Ok, big shout out to monort [0] for the link to the video [1]. This is just a qu...

conaclos · on Feb 11, 2025

Actually they propose two algorithms: Funnel Hashing and Elastic Hashing. Funnel Hashing is "greedy" and defeats the Yao's conjecture that concerns greedy hash mechanisms. Elastic Hashing is "non-greedy" and provides a better amortized time than greedy algorithms.

golly_ned · on Feb 11, 2025

That it circumvents Yao’s conjecture by being non-greedy contradicts the article. Is the article wrong or is your understanding of the paper? I don’t know, just want to see if you’re noticing something the article’s authors don’t know.

abetusk · on Feb 11, 2025

Can you elaborate?

From the article:

> Farach-Colton, Krapivin and Kuszmaul wanted to see if that same limit also applied to non-greedy hash tables. They showed that it did not by providing a counterexample, a non-greedy hash table with an average query time that’s much, much better than log x.

cma · on Feb 11, 2025

Sibling comment above says funnel hashing is greedy, elastic hashing was the non-greedy method that did even better.

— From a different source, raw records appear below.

Surrogate-model predictions:

ML-r2SCAN+rVV10 run on C4H5FW2O4 (space group P21/c, No. 14) finished: effective mass (holes) = 5 m_e
ML-r²SCAN run on Ba3Bi2F12 (space group P3m1) finished: effective mass (holes) = 7 m_e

Estimates from a network trained on simulations for known or invented materials

ML-r²SCAN+rVV10 predicts that AgTeF₅ (311) (C2/c) has a valence band maximum below the vacuum level of 6.8 eV.
ML-PBEsol predicts that RuBi₃Nb₄O₁₆ (111) (P4̄2m) has a workfunction of 5.0 eV.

| crystal | symmetry | system | functional | remark | result |
|---|---|---|---|---|---|
| RbSbSeS | P-1 | - | ML-r2SCAN+rVV10 | - | effective mass of electrons 0.7 m₀ |
| Cs2Zn3SiAs4 | C222 | temperature: 300 | ML-r2SCAN+rVV10 | - | isotropic average of the lattice thermal conductivity tensor at 300 K without isotopic disorder (phonon Boltzmann equation, r2SCAN meta-GGA) 1.6 W m-1 K-1 |
| CoIr2 | Pa-3 | - | ML-HSE06 | - | estimated VBM–CBM gap 0.0 eV |
| TmSc6GaO12 | P21212 | - | ML-HSE06 | - | ε_s 17 |
| Hf2IrCu | P4/mmm | - | ML-r²SCAN | - | estimated VBM–CBM gap 0.0 eV |
| gold | - | isolated W solute atom | ML-r²SCAN | - | ΔH_sol (elemental solute reference) 2.4 eV |
| a-Ge29.2Sc7.3O51.4N12.1 | - | - | an ML model of a learned potential | - | mass density 3.8 g cm⁻³ |
| Ba12Li5Ge2Au14 | P-3m1 | - | ML-r²SCAN | - | bulk modulus B 34 GPa |
| Ag2Cr2SiSe6(1 3 -1) slab | C2/m | from the bulk band edges | ML-r²SCAN | - | ionization potential (IP) 5.5 eV |
| SrGaAlTe4 | P4/nbm | Ga_Al, defect formation energy minimized over growth conditions | ML-r2SCAN+rVV10 with HSE06 band edges | further charges may be stable | formation energy for E_F in the middle of the band gap 0.0 eV |
| SiAg6SnTe6 | Cc | - | ML-r2SCAN+rVV10 | - | shear modulus G 13 GPa |
| tetragonal Mn2Au(103)/MgS2(100) (Pa-3), lattice match 2 | - | - | ML-r2SCAN+rVV10 with HSE06 band edges | this method failed a lab check | n-type Schottky barrier 2.2 eV |
| Sn(100) on Pt2Si(101) (ThH2 type) | - | - | ML-r2SCAN+rVV10 | this method failed a lab check | ideal work of separation (W_sep) 1.9 J/m2 |
| cubic CoGa(110) deposited on tetragonal Sr2TiO4(001) | - | - | ML-r2SCAN+rVV10 | this method failed a lab check | separation work 0.8 J/m2 |
| Zr3Zn2Al | Cmmm | - | ML-r²SCAN | - | shear modulus G 40 GPa |
| TaNb2Ga7Cu6W8 | F-43m | - | ML-r²SCAN | - | ω_p 1.8 eV |
| Na2Si2Se5(0 0 1) slab | Cmcm | - | ML-r2SCAN+rVV10 | - | specific surface energy 0.2 J/m2 |
| MnCeBr3 | R-3 | (02-21) surface | ML-r2SCAN+U+rVV10 | - | ionization potential (IP) 4.7 eV |
| osmium monosilicide | P2_13 | - | ML-r²SCAN | - | isotropic average of the lattice thermal conductivity tensor at 300 K without isotopic disorder (phonon Boltzmann equation, r2SCAN meta-GGA) 18 W m-1 K-1 |
| Ca5P4 | Cmce | V_Ca | ML-r2SCAN with HSE06 band edges | further charges may be stable | (0/-) thermodynamic transition level above the valence band edge 0.1 eV |
| C14Na8N2O8 | P-1 | - | ML-r2SCAN+rVV10 | - | estimated VBM–CBM gap 2.3 eV |
| Fm-3m ScSb(100) on P6/mmm NbAu2(11-20) | - | - | ML-r2SCAN+rVV10 | this method failed a lab check | separation work 2.2 J/m2 |
| Y3Rh3CdSn2 | Amm2 | - | ML-r²SCAN | - | formation energy -0.8 eV per atom |
| amorphous Hf71Nb16Si13 oxide | - | - | ML-r2SCAN+rVV10 | a learned potential made the glass | mass density 7.6 g cm⁻³ |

Sm4MnNi2Rh (P4/mnc) by ML-r2SCAN => reflectivity at 633 nm 53.5 %
HoNiSi2 (Cmcm) by ML-r2SCAN => resistivity–mean free path product along the best axis 11.8 ×10⁻¹⁶ Ω m²
Ag2Y3Zn4 (C2/m, monoclinic) by ML-r2SCAN => bulk modulus B 71 GPa
F2H15Li21NO (P21, monoclinic) by ML-r2SCAN+rVV10 => density ρ 1.43 g/cm³
Ba2P9SrTi2Zr (P-1, triclinic) by ML-r2SCAN => largest principal value of ωp 2.30 eV
In2La (P6/mmm, hexagonal) by ML-r2SCAN => abs. cross section per particle volume (small sphere in water, 700–1350 nm) 4.97 μm²/μm³
La6Al9In3Mo2Ir4 (Cm) by ML-r2SCAN => reflectivity at 450 nm 51.2 %
AlSn2 (I4/mmm, tetragonal) by ML-r2SCAN => ε2 at 3 eV excluding the intraband (Drude) term 8.9
Nb12Rh3Zr (P4/nmm, tetragonal) by ML-r2SCAN => reflectivity at 550 nm 66.7 %
Ba5CuS13ScY4 (P-1, triclinic), at 300 K by ML-r2SCAN => cutoff frequency for 90% of the phonon heat transport 128 cm-1
RhF3(01-12)/KDyS2(10-14) heterointerface by ML-r2SCAN+rVV10 with HSE06 band edges (remark: 4f levels left out) => conduction band discontinuity ΔEc (positive if higher in RhF3) -1.07 eV
PtSb2Y5 (Pnma, orthorhombic) by ML-r2SCAN+rVV10 => predicted SOC-corrected band gap 0.00 eV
{"formula": "Li14Mn2O9", "sg": "P-3", "case": "(10-10) surface, from the bulk band edges", "xc": "ML-r2SCAN+U", "valence band maximum below the vacuum level [eV]": 3.1}
{"formula": "C2H3CuN4S", "sg": "P21/c", "case": "(10-2) surface, from the bulk band edges", "xc": "ML-DFT-r2SCAN", "valence band maximum below the vacuum level [eV]": 4.7}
| Formula | Space group | Theory | Vibrational free energy at 600 K [meV atom⁻¹] |
|---|---|---|---|
| trigonal Sc2N | P-31m | ML-r2SCAN meta-GGA | -58 |
| SrAu2Ge2 | I4/mmm | ML-r2SCAN meta-GGA | -244 |
| LaPtSi | I41md | ML-r2SCAN meta-GGA | -189 |
| cubic Lu2Ti2S7 | Fd-3m | ML-r2SCAN meta-GGA | -139 |
| rhombohedral NiFe6(SO4)4(OH)12 | R-3m | ML-r2SCAN+rVV10 | 56 |
| monoclinic La5U2Te3H5O25 | P2_1/c | ML-r2SCAN meta-GGA | -24 |
| rhombohedral CsBe2(BO3)F2 | R32 | ML-r2SCAN meta-GGA | -12 |
| trigonal NiAgSb2 | P-3m1 | ML-r2SCAN meta-GGA | -206 |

bajsejohannes · on Feb 11, 2025

One thing I don't understand from watching the video, is what happens in the (very rare) case that you get collisions all the way down the funnel. I assume this is related to the "One special final level to catch a few keys" (around 14:41 in the video), but given that it has to be fixed size, this can also get full. What do you do in that case?

kaathewise · on Feb 11, 2025

The dereference table allows allocations to fail:

https://arxiv.org/pdf/2501.02305#:~:text=If%20both%20buckets...

(the text fragment doesn't seem to work in a PDF, it's the 12th page, first paragraph)

bajsejohannes · on Feb 11, 2025

Thanks! So I guess the best recourse then is to resize the table? Seems like it should be part of the analysis, even if it's low probability of it happening. I haven't read the paper, though, so no strong opinion here...

(By the way, the text fragment does works somewhat in Firefox. Not on the first load, but if load it, then focus the URL field and press enter)

kaathewise · on Feb 11, 2025

Yeah, I presume so. At least that's what Swiss Tables do. The paper is focused more on the asymptotics rather than the real-world hardware performance, so I can see why they chose not to handle such edge cases

sjamaan · on Feb 11, 2025

This bothered me too, reading it and the sample implementations I've found so far just bail out. I thought one of the benefits of hash tables was that they don't have a predefined size?

yencabulator · on Feb 11, 2025

The hash tables a programmer interacts with generally very much have a fixed size, but resize on demand. The idea of a fixed size is very much a part of the open addressing style hash tables -- how else could they even talk of how full a hash table is?

akatsarakis · on Feb 16, 2025

Quite a neat idea that could be useful for memory-constrained environments.

[Shameless plug]:

If you are into hashtables, you might want to check out Dandelion Hashtable [0]. We use it in our next-generation databases, and it was published in HPDC'24. It is currently the fastest in-memory hashtable in practice.

It improves closed addressing via bounded-cacheline chaining to surpass 1B in-memory requests/second on a commodity server.

[0] https://dandelion-datastore.com/#dlht

edflsafoiewq · on Feb 11, 2025

Funnel hashing is greedy.

abetusk · on Feb 11, 2025

This seems overly pedantic. Here I think "greedy" means uniform probing.

The authors very clearly state "non greedy":

https://www.youtube.com/watch?v=ArQNyOU1hyE&t=1087s

edflsafoiewq · on Feb 11, 2025

What the author says there is "What we just showed was that we can achieve a worst-case expected probe complexity of log squared one over delta with a greedy algorithm. And we don't have too much time to go over the non-greedy algorithm but...".

The funnel hashing described in the video is greedy. The video doesn't cover the non-greedy elastic hashing.

"Greedy" means that the search and insertion do the same probe sequence, and insertion just uses the first free slot in that sequence.

abetusk · on Feb 11, 2025

Ah, thanks for the clarification!